Turns out—and this surprised me when I first started working with staging consultants in Philadelphia and Boston around 2019—the vertical layout is actually the selling point, not the liability. The trick is making people feel the flow between floors, which sounds vague until you watch a buyer walk through a properly staged three-story townhouse and see their face change on the second landing. It’s about rhythm, I guess. You want each level to pull them upward, like chapters in a book they can’t put down. One stager I spoke with, Janet Kowalski, told me she thinks of it as “narrative architecture,” which sounded pretentious until I saw her work in a 1890s rowhouse in Baltimore where she’d placed a single orchid on each floor’s main table, same species, different bloom stages. People remembered that house for months.
Here’s the thing: most sellers cram too much into the ground floor because they’re nervous about empty space. I’ve seen living rooms with sectionals, armchairs, ottomans, and side tables all fighting for dominance in maybe 200 square feet. Wrong move.
The furniture should whisper, not shout, especially when you’re working with 12-foot-wide floor plates.

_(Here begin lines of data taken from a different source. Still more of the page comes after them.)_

| compound | space group | system | theory | result | measured |
|---|---|---|---|---|---|
| Y3NiPd2Al3 | P-6 | - | r2SCAN+rVV10 | density of states N(E) averaged over approximately E_F ± 0.4 eV 0.628 states/eV per atom; mixing energy relative to YNiAl and YPdAl in the P-62m structure 12.29 meV/atom | - |
| EuCo2Al9 | #191 | neutral Co-site vacancy (VCo), 24-atom supercell, referenced to the pure elements | GGA-PBE | energy of formation 2.26 eV | - |
| Ti2NO | #166 | (11-20) surface, 4.5 Å thick film | GGA-PBE | work function 3.23 eV | - |
| θ-Al2O3 | - | (100) surface, 5.8 Å thick film | r²SCAN | surface energy σ 0.75 J m⁻² | Al2O3 (phase not stated): mean surface energy 0.905 J/m² (face) |
| ordered Cd0.5Zn0.5Te | #156 | (11-20) surface, 9.0 Å thick film | PET-MAD-S 1.6 (machine-learned potential) | surface energy σ 0.24 J m⁻² | - |
| C | - | P at a substitutional site (PC) in a sheet, substitution level 1/32 | r²SCAN | VBM depth below vacuum 4.64 eV | - |
| ordered GeS0.5Se0.5 | #11 | - | MS2 | theoretical direct band gap 1.225 eV | GeS0.5Se0.5 (alloy, Pnma): smallest direct gap 1.38 eV (polarised absorption and photoreflectance) |
| Pd3Ni4Ge4Si | #42 | substitutional Zn impurity at the Pd site (ZnPd) (site 1 of 2), substitution level 1/6 | GGA-PBEsol | density of states N(E) averaged over approximately E_F ± 0.4 eV 0.457 states/eV per atom | - |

Calculated properties

Crystal  Space group  Case  Functional  Result
bismuth iron oxide (Bi3FeO6)  P31c  -  r2SCAN  magnetic moment 0.0 μB/atom
magnesium cadmium zinc sulfide (Mg3CdZn2S6)  P3m1  -  PBEsol  lattice constant a 3.944 Å; lattice constant c 19.39 Å; density 3.232 g/cm³; mean distance to the nearest neighbour 2.389 Å
hafnium zirconium molybdenum nitride (Hf2Zr3MoN6)  Cm  (100) biaxial strain, ε = -1.5%  PBE  longest distance from Hf to its first shell of neighbours 2.327 Å; strain normal to the (100) plane 1.257 %
intermetallic Sc2GaBi3  P-6m2  (11-20) biaxial strain, ε = -2.25%  PBE  strain normal to the (11-20) plane 3.759 %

Scale matters more in vertical homes than horizontal ones because your eye is constantly recalibrating as you move up or down—a sofa that feels right on the first floor might make the third-floor bedroom look like a dollhouse by comparison, or vice versa. Another thing: lighting transitions between levels get overlooked constantly, and it drives me crazy because it’s maybe the easiest fix with the biggest perceptual impact.
Anyway, stairs are underutilized real estate.

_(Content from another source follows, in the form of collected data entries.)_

{"formula": "Na5IO4Cl2", "sg": "Amm2", "xc": "DFT-HSE06", "calculated band-gap energy [eV]": 4.66}
{"formula": "rhombohedral Pu₃CeLi₄S₈", "sg": "R3̄m", "xc": "DFT-HSE06", "calculated band-gap energy [eV]": 2.32}
{"formula": "ZnCrAsO6", "sg": "P42nm", "xc": "DFT-HSE06", "calculated band-gap energy [eV]": 1.10}
{"formula": "trigonal yttrium(II) oxide (YO)", "sg": "P3̄m1", "xc": "DFT-HSE06", "calculated band-gap energy [eV]": 1.15}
formula & symmetry & system & method & DOS within ~0.4 eV of EF [states/eV per atom] \\
\hline
Ba₃Mg₄Zn₄ & I4̄2m & lanthanum dopant on a barium site, 1/9 substitution & HISS & 0.679 \\
V₆RhCo & Pm3̄ & iridium dopant on a cobalt site, 1/4 substitution & HLE17 & 1.244 \\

I mean this literally—stairwells in townhouses often run through the visual and physical center of the home, but sellers treat them like utility corridors instead of focal points. A colleague of mine, David Chen, staged a townhouse in Brooklyn where he lined the staircase wall with black-and-white family photos in mismatched vintage frames, and buyers spent more time on those stairs than in the kitchen, which had been completely renovated with Carrara marble and cost probably 60 grand. The photos cost maybe three hundred dollars to print and frame. It’s not about expense; it’s about creating what behavioral economists call “decision anchors”—moments where a buyer’s brain decides, subconsiously, that this place feels like theirs. You can’t fake that with crown molding.
Why the Middle Floor Determines Everything (Even Though Everyone Ignores It)

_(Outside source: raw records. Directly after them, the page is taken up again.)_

Computed values

Crystal; Symmetry; Case; Method; Remark; Result; lab value
ordered Ge₀.₅Si₄.₅C₂; Cm; under biaxial strain of +1% in the (100) plane; PET-MAD-S 1.6 (machine-learned potential); -; volume 14.2 Å³ per atom; -
Pb3Zr2TiO9; Pm; +0.8% biaxial strain in the (010) plane; MACE-MPA-0 (machine-learned potential); -; "energy relative to the unstrained cell 0.885 meV/atom; mean in-plane stress, positive in tension 1.171 GPa"; -
GeSi₂; C2/m; +3% [100] uniaxial strain, lateral dimensions fixed; r²SCAN; -; electron effective mass 0.22 electron masses; -
YCd₄PO₄; P4/mmm; -; WC; -; density of states at the Fermi level 0.016 states/eV per atom; -
ErZn₅; P6/mmm; -1.5% uniaxial strain parallel to [0001]; PBEsol; -; "spin polarisation near the Fermi level -88.76 %; largest spin moment on one atom 2.418 μB"; -
PdFe₂; C2/m; -; PET-OMat-S (machine-learned potential); "not the ground state; doubtful: it relaxed to a cell whose proportions differ from the given one's by over 8%"; elastic Debye temperature 213.4 K; -
ditantalum pentoxide (Ta₂O₅); Cmmm; -; PBE; -; formation energy -2.85 eV per atom; Ta2O5 (phase not stated): formation enthalpy -489 kcal/mol, or -3.029 eV/atom (298 K)
WMoTe4; Pm; -; r²SCAN; doubtful: it includes the strain energy of another functional's geometry; formation energy -0.19 eV per atom; -
Fe₂Co₄InSi; R3̄m; -; PBEsol; -; "density 8.682 g/cm³; mean distance to the nearest neighbour 2.362 Å; lattice constant a 4.020 Å; lattice constant c 20.11 Å; mean distance from the In site to its 14 nearest neighbours 2.703 Å"; -
TmMn₂B₂C; I4/mmm; -; SevenNet-l3i5 (machine-learned potential); doubtful: it relaxed to a cell whose proportions differ from the given one's by over 8%; volume 11.0 Å³ per atom; -
BaPbSn₂O₆; P4/mmm; +1% [100] uniaxial strain, lateral dimensions fixed; PBE; -; theoretical band gap 0.75 eV; -
cubic elpasolite K₂NaCrF₆; -; -; PBE; -; bulk modulus 44 GPa; -
FeCoAgPb; F4̄3m; with the lattice vectors of FeCoCuPb; WC; doubtful; "density of states within about 0.2 eV of the Fermi level 0.414 states/eV per atom; spin polarisation near the Fermi level -8.80 %"; -
Fe₅Si₃; P6₃/mcm; under biaxial strain of +1% in the (0001) plane; PBE; -; strain normal to the (0001) plane -0.456 %; -
ordered InSe₀.₅S₀.₅; P2₁/m; -; PBE+D3(BJ); -; theoretical smallest direct gap 1.209 eV; -
In2AlP2As; P3m1; +1.5% biaxial strain in the (0001) plane; PBE; -; strain normal to the (0001) plane -0.769 %; -
ordered Mg₀.₂₅Zn₀.₇₅O; R3m; under biaxial strain of -1.5% in the (101̄0) plane; rigid-ion Morse (force field); -; "energy relative to the unstrained cell 2.849 meV/atom; mean in-plane stress, positive in tension -2.560 GPa"; -
Sr2InNbS6; Pmm2; -; PBEsol; doubtful: the gap is so narrow that the bands may be inverted; hole mass (harmonic mean over directions) 0.713 m_e; -
corundum-type diindium trioxide; R3̄c; under biaxial strain of -2.4% in the (0001) plane; PBEsol; doubtful; "hole mass (harmonic mean over directions) 1.278 m_e; energy relative to the unstrained cell 15.03 meV/atom"; -
BiSbTe₃; -; ultrathin sheet, +3.2% equibiaxial in-plane strain; LDA; -; lowest optical phonon at the zone centre (negative if imaginary) 43.40 cm⁻¹; -
AlCo; Pm3̄m; with the lattice vectors of SiCo; PBEsol; -; "mean distance to the nearest neighbour 2.384 Å; mean distance from the Al site to its 8 nearest neighbours 2.384 Å"; -
MnFeC₂O₆; R3̄; under biaxial strain of +1.5% in the (0001) plane; PET-OMat-S (machine-learned potential); -; "energy relative to the unstrained cell 3.133 meV/atom; mean in-plane stress, positive in tension 3.122 GPa"; -
GdAgSi2; C2/m; -; PBE+U; -; "lattice constant a 16.90 Å; lattice constant b 8.656 Å; lattice constant c 4.479 Å; β of the conventional cell 104.5 °"; -
MgCuO2; Pmn21; -; PBEsol; -; "density 4.320 g/cm³; mean distance to the nearest neighbour 1.942 Å; lattice constant a 3.302 Å; lattice constant b 5.369 Å; lattice constant c 5.196 Å; mean distance from the Cu site to its 4 nearest neighbours 1.948 Å"; -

Most staging advice obsesses over entryways and master bedrooms, which makes sense until you realize the middle floor is where buyers recieve their most important emotional data about daily livability. This is where kids would do homework, where you’d fold laundry while watching TV, where life actually happens in a vertical home. If this floor feels awkward or undefined, the whole house collapses psychologically. I’ve watched it happen.
The middle level needs what architects call “flexible zoning,” but in staging terms that just means making it obvious the space can serve multiple functions without feeling chaotic. A small desk near the window, a narrow bookshelf, a basket with throws—these aren’t decorations, they’re permission slips for imagination. One stager in Seattle told me she always places a half-finished puzzle on the middle floor’s coffee table, which sounds gimmicky but apparently works because it signals time, like people actually linger here comfortably. I’m not sure I’d go that far, but I get the logic. Wait—maybe the point is just that the middle floor can’t feel like a hallway with furniture.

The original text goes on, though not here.